| |
|
If this is your first visit, be sure to check out the FAQ by clicking the link above.
You may have to register before you can post: click the register link above to proceed.
To start viewing messages, select the forum that you want to visit from the selection below.
|
 |

09-05-09, 11:47
|
|
Registered User
|
|
Join Date: Aug 2008
Posts: 25
|
|
|
When are joins slow
|
|
I am aware of the fact that normally its better not to worry about performance until one really has a performance problem. So, worry about the db design first.
But just in general, can there be said something about when joins become expensive/slow? The first obvious reason might be:
lots of rows. Not sure about how many, but obviously querying 1 billion rows is slower then 1k rows.
Are there other reasons? Certain types of joins? certain types of keys? Certain indexes?

» **Instructions to follow**
In one to three sentences, explain why the forum post on slow joins concludes that one should "worry about the db design first".

» **Record extracts**
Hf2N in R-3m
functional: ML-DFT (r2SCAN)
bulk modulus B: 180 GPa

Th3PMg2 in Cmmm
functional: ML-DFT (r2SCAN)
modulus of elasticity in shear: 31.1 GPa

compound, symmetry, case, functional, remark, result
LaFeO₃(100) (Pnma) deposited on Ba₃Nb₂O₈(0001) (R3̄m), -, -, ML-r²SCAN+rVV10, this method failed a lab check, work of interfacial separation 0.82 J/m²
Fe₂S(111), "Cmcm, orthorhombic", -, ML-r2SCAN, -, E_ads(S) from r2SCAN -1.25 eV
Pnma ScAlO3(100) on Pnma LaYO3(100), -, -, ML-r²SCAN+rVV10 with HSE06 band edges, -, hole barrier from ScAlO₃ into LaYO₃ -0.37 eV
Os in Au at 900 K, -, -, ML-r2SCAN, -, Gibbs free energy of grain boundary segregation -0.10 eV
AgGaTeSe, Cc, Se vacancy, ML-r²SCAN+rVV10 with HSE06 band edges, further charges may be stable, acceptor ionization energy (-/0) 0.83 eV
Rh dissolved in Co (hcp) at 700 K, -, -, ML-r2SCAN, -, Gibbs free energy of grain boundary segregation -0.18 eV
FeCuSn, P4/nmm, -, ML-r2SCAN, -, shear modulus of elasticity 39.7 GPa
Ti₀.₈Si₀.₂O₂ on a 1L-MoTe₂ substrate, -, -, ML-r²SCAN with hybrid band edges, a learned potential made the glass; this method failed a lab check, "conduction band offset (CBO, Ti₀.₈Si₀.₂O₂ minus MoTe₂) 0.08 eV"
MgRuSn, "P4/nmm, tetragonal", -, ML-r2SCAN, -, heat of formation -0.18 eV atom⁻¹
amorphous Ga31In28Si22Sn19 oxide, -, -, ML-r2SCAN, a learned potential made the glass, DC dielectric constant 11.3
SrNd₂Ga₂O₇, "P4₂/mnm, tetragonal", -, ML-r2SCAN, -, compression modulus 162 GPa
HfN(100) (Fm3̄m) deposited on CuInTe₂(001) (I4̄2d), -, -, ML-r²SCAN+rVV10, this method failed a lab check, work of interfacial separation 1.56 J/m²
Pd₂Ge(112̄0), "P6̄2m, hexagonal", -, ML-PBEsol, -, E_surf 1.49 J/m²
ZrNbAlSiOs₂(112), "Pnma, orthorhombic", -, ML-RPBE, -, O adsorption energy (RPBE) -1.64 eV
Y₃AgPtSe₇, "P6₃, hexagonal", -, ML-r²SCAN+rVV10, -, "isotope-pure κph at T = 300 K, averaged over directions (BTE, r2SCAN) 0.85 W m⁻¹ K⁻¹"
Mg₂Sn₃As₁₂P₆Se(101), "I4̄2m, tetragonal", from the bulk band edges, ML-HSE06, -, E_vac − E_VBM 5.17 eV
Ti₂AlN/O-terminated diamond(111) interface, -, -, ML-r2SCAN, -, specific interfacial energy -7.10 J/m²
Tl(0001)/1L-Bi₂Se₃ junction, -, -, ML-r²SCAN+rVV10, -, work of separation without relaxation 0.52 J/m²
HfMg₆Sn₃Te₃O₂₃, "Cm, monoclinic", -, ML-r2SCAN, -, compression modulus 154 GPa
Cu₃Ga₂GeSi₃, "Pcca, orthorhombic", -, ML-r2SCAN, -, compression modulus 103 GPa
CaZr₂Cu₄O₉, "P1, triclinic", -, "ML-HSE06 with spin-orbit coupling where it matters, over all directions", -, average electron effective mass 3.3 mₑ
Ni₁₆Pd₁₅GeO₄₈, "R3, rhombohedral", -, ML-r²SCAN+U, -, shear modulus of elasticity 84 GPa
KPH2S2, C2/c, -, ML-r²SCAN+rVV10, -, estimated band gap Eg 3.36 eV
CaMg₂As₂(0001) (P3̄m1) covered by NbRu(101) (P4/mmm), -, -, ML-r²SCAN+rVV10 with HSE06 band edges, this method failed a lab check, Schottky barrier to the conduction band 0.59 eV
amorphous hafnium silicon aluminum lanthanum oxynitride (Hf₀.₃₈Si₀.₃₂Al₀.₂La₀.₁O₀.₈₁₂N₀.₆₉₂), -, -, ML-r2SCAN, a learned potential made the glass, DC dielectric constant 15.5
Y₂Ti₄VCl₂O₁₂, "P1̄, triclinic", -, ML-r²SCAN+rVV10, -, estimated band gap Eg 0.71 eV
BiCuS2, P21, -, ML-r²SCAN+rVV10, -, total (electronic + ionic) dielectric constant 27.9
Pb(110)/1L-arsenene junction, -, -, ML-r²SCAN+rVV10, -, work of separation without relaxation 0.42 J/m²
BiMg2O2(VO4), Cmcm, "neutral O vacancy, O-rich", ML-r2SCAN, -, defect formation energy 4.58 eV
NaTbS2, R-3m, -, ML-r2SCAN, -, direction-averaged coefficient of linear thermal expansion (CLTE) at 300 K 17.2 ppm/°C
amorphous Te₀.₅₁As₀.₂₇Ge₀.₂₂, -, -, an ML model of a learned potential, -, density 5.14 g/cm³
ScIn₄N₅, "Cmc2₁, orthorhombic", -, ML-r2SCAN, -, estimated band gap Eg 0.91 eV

» **Written reply**
The post holds that it is normally better not to worry about performance until one really has a performance problem. It therefore concludes that the database design should be the first concern.